Task instructions → With the records below as your source, retype each line exactly from the top down to the line that contains "levels 1.672 eV", and include that line.

Exercise data →
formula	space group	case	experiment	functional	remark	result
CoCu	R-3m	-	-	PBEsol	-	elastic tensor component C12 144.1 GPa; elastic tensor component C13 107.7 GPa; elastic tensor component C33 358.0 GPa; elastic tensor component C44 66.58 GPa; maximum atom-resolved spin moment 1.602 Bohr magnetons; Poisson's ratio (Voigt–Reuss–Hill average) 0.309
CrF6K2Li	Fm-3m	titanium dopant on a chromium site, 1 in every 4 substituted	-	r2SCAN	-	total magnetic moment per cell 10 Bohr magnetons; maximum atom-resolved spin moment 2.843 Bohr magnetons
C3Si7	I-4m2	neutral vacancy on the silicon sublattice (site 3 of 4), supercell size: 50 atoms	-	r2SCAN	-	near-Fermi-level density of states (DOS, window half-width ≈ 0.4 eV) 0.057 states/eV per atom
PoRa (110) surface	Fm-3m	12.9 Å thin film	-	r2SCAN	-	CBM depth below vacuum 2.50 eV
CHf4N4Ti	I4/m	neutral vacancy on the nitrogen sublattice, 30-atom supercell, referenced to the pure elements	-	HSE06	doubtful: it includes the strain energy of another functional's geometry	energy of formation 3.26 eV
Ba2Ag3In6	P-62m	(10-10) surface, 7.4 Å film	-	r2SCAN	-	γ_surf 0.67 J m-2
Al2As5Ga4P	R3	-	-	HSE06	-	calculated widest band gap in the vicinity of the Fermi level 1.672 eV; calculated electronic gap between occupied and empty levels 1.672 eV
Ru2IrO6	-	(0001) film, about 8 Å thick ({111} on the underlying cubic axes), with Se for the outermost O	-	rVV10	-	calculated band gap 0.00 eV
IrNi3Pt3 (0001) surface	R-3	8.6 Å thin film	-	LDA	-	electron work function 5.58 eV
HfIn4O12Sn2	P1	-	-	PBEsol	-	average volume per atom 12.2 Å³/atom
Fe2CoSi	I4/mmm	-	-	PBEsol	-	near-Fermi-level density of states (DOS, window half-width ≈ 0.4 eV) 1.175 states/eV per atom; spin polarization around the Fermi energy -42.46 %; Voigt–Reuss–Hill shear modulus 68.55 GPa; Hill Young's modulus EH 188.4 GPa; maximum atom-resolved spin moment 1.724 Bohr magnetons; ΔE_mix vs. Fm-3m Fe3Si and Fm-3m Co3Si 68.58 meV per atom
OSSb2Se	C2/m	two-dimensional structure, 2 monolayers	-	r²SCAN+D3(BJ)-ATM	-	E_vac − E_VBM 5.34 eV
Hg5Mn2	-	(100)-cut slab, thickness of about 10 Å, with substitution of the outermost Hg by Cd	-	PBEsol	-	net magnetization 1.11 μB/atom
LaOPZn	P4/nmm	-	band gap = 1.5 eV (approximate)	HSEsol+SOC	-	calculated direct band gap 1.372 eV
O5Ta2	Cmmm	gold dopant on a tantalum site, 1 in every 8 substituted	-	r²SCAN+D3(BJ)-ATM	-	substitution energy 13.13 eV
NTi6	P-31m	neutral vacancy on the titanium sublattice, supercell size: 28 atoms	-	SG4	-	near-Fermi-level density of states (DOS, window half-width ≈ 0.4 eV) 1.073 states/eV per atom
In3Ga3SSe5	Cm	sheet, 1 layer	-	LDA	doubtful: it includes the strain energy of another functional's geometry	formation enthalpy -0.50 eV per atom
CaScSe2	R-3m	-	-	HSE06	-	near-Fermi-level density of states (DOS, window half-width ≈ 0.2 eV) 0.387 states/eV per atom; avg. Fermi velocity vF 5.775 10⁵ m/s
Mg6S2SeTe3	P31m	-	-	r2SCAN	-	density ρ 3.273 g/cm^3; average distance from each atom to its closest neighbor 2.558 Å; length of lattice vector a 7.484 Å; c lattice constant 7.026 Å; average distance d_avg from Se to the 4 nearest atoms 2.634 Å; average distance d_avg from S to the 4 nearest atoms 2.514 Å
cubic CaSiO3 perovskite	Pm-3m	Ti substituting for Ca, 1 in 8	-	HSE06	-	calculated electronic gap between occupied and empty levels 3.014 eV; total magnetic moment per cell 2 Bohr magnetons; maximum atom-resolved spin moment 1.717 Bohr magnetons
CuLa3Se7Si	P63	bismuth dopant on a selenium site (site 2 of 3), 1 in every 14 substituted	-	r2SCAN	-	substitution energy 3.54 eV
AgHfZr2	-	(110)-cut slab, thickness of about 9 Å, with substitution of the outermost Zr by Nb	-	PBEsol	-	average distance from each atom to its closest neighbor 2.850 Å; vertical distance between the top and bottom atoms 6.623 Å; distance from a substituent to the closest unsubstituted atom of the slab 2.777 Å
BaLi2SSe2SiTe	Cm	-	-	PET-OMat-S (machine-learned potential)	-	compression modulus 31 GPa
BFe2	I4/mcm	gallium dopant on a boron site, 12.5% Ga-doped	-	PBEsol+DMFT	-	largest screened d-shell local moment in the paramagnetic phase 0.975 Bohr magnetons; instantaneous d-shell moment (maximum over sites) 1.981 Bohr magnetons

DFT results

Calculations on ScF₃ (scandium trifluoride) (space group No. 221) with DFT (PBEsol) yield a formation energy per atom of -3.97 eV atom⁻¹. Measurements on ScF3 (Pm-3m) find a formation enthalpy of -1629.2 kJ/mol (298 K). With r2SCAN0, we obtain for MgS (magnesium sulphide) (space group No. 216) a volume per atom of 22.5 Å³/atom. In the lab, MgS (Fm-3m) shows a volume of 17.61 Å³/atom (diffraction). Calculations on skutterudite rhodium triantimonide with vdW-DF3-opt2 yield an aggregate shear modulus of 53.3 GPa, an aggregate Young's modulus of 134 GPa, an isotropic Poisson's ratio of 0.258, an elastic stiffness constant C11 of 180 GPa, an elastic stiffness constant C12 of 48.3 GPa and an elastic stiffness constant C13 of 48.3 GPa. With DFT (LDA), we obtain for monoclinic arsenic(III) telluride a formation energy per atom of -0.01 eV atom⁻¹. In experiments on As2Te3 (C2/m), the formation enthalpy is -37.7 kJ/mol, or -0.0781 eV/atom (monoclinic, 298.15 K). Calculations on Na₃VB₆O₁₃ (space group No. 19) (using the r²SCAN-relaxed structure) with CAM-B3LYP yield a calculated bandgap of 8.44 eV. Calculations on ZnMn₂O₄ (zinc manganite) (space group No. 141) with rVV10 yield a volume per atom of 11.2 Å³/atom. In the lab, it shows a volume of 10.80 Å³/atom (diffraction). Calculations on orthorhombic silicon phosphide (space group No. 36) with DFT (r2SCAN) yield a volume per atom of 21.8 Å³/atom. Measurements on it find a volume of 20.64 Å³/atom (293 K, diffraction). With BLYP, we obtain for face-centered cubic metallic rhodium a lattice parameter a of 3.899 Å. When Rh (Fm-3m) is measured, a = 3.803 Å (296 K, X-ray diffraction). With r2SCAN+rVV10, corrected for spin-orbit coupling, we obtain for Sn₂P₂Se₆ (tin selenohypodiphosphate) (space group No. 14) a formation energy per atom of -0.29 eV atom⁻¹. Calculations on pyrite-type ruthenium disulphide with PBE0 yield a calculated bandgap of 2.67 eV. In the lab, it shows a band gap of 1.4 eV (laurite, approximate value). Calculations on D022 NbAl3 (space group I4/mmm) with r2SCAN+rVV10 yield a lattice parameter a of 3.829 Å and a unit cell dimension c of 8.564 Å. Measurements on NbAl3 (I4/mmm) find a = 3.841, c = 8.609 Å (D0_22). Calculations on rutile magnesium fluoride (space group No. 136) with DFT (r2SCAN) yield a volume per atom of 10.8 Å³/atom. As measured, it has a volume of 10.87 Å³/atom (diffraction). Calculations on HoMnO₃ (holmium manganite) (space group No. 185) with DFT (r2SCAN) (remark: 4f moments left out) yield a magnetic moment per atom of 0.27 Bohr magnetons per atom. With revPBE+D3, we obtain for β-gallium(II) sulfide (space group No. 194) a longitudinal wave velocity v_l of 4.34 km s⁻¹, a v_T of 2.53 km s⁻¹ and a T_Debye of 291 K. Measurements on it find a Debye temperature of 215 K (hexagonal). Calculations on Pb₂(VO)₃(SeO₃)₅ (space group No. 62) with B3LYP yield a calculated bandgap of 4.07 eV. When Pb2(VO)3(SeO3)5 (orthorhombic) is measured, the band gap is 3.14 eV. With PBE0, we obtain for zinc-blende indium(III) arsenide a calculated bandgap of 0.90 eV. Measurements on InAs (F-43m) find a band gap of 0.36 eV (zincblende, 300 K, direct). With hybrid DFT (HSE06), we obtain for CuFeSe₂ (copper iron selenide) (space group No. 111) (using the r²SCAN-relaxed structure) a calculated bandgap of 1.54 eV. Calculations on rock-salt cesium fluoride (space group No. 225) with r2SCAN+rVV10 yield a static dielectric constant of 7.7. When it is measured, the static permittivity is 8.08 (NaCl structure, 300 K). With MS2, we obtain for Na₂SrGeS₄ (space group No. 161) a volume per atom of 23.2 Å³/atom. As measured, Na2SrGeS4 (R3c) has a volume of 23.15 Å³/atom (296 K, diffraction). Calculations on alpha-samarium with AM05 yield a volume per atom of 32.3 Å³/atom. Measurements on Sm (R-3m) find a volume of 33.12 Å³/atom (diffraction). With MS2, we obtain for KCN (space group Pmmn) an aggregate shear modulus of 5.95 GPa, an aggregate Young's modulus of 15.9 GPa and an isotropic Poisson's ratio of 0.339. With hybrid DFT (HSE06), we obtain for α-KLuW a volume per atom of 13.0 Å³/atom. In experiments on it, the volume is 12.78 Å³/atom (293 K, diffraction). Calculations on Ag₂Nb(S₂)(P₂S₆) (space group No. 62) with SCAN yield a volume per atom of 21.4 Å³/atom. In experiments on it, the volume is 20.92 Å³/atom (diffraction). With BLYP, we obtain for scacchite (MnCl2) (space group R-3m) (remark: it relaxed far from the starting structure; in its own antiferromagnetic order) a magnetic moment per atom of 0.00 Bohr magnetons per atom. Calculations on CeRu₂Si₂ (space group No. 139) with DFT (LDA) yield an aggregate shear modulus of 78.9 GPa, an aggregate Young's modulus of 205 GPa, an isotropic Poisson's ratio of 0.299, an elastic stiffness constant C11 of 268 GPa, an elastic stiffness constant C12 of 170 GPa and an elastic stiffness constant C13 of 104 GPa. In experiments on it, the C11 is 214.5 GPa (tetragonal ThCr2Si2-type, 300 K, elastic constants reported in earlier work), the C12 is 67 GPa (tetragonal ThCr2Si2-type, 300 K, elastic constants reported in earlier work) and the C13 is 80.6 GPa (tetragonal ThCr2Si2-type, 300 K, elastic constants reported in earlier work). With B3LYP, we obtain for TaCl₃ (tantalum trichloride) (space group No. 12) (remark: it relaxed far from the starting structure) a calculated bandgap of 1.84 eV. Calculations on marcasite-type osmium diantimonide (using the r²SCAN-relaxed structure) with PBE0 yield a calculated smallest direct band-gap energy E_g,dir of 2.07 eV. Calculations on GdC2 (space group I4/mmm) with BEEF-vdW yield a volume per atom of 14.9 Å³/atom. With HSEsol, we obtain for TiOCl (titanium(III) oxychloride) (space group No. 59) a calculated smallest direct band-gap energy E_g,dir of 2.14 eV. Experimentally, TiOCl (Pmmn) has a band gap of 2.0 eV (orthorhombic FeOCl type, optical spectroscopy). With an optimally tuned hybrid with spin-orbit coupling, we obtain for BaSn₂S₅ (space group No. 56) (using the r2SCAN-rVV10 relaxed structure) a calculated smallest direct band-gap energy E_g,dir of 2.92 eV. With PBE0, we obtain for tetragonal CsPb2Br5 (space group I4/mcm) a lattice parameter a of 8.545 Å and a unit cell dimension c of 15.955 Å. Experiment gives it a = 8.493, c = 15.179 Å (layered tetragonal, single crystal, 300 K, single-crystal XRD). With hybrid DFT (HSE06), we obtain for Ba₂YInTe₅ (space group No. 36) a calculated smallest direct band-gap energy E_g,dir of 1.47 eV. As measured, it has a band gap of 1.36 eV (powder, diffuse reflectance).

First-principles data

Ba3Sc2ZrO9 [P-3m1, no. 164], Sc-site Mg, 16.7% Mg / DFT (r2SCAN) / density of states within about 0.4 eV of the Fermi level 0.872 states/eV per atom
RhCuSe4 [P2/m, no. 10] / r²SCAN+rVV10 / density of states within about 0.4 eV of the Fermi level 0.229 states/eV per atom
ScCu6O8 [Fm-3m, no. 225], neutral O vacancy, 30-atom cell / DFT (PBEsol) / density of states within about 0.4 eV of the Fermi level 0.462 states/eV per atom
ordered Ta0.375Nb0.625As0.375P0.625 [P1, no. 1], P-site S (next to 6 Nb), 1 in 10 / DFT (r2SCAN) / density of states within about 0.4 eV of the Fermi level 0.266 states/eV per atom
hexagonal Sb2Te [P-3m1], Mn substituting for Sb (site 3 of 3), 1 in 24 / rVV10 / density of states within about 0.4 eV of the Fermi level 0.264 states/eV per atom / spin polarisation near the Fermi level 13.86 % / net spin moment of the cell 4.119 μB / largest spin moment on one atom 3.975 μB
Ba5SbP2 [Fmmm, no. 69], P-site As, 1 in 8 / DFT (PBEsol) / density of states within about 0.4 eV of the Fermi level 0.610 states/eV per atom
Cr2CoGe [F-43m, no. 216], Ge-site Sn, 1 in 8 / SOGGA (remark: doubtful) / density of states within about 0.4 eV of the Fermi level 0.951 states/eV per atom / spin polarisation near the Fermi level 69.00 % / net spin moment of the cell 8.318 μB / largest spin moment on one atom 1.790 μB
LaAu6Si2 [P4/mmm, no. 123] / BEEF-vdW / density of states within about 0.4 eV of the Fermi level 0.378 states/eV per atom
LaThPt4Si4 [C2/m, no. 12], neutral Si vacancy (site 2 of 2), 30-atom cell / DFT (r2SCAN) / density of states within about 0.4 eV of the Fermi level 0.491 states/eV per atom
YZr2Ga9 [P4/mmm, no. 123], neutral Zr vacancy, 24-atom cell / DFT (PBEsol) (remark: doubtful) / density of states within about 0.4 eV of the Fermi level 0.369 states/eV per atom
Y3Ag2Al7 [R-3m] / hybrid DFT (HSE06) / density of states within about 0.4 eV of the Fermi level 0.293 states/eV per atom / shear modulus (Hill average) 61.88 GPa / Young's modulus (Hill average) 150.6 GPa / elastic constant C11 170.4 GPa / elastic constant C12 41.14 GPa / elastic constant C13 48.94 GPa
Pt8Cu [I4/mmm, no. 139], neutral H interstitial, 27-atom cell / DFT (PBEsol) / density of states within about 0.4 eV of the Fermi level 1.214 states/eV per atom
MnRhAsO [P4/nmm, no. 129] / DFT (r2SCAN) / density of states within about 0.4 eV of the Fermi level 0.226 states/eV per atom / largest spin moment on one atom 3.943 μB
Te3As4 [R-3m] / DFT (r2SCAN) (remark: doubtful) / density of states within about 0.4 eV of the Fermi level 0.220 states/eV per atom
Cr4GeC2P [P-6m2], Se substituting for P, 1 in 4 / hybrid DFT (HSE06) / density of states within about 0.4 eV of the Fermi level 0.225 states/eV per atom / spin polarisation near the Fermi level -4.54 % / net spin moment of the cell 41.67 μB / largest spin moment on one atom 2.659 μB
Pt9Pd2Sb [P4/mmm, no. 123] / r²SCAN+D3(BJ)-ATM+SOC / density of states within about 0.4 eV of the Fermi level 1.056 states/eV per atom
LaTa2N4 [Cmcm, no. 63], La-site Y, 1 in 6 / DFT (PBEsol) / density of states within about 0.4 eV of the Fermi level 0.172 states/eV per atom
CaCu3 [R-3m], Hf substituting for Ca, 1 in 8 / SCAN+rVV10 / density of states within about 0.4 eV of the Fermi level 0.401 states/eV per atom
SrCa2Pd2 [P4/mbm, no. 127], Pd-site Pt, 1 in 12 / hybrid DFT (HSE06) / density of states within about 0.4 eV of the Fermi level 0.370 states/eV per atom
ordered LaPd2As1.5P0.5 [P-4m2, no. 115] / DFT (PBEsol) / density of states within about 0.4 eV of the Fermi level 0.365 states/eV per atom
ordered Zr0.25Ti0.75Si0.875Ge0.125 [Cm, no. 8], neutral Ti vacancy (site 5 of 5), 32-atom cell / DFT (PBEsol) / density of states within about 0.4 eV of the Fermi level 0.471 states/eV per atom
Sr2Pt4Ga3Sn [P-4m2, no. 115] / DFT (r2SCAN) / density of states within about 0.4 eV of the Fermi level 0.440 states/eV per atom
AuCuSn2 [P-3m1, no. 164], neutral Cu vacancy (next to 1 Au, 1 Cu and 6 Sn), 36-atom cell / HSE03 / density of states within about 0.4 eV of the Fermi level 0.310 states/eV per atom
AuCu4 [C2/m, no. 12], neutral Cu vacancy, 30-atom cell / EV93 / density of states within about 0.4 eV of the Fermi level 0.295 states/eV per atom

Exercise answer →
formula	space group	case	experiment	functional	remark	result
CoCu	R-3m	-	-	PBEsol	-	elastic tensor component C12 144.1 GPa; elastic tensor component C13 107.7 GPa; elastic tensor component C33 358.0 GPa; elastic tensor component C44 66.58 GPa; maximum atom-resolved spin moment 1.602 Bohr magnetons; Poisson's ratio (Voigt–Reuss–Hill average) 0.309
CrF6K2Li	Fm-3m	titanium dopant on a chromium site, 1 in every 4 substituted	-	r2SCAN	-	total magnetic moment per cell 10 Bohr magnetons; maximum atom-resolved spin moment 2.843 Bohr magnetons
C3Si7	I-4m2	neutral vacancy on the silicon sublattice (site 3 of 4), supercell size: 50 atoms	-	r2SCAN	-	near-Fermi-level density of states (DOS, window half-width ≈ 0.4 eV) 0.057 states/eV per atom
PoRa (110) surface	Fm-3m	12.9 Å thin film	-	r2SCAN	-	CBM depth below vacuum 2.50 eV
CHf4N4Ti	I4/m	neutral vacancy on the nitrogen sublattice, 30-atom supercell, referenced to the pure elements	-	HSE06	doubtful: it includes the strain energy of another functional's geometry	energy of formation 3.26 eV
Ba2Ag3In6	P-62m	(10-10) surface, 7.4 Å film	-	r2SCAN	-	γ_surf 0.67 J m-2
Al2As5Ga4P	R3	-	-	HSE06	-	calculated widest band gap in the vicinity of the Fermi level 1.672 eV; calculated electronic gap between occupied and empty levels 1.672 eV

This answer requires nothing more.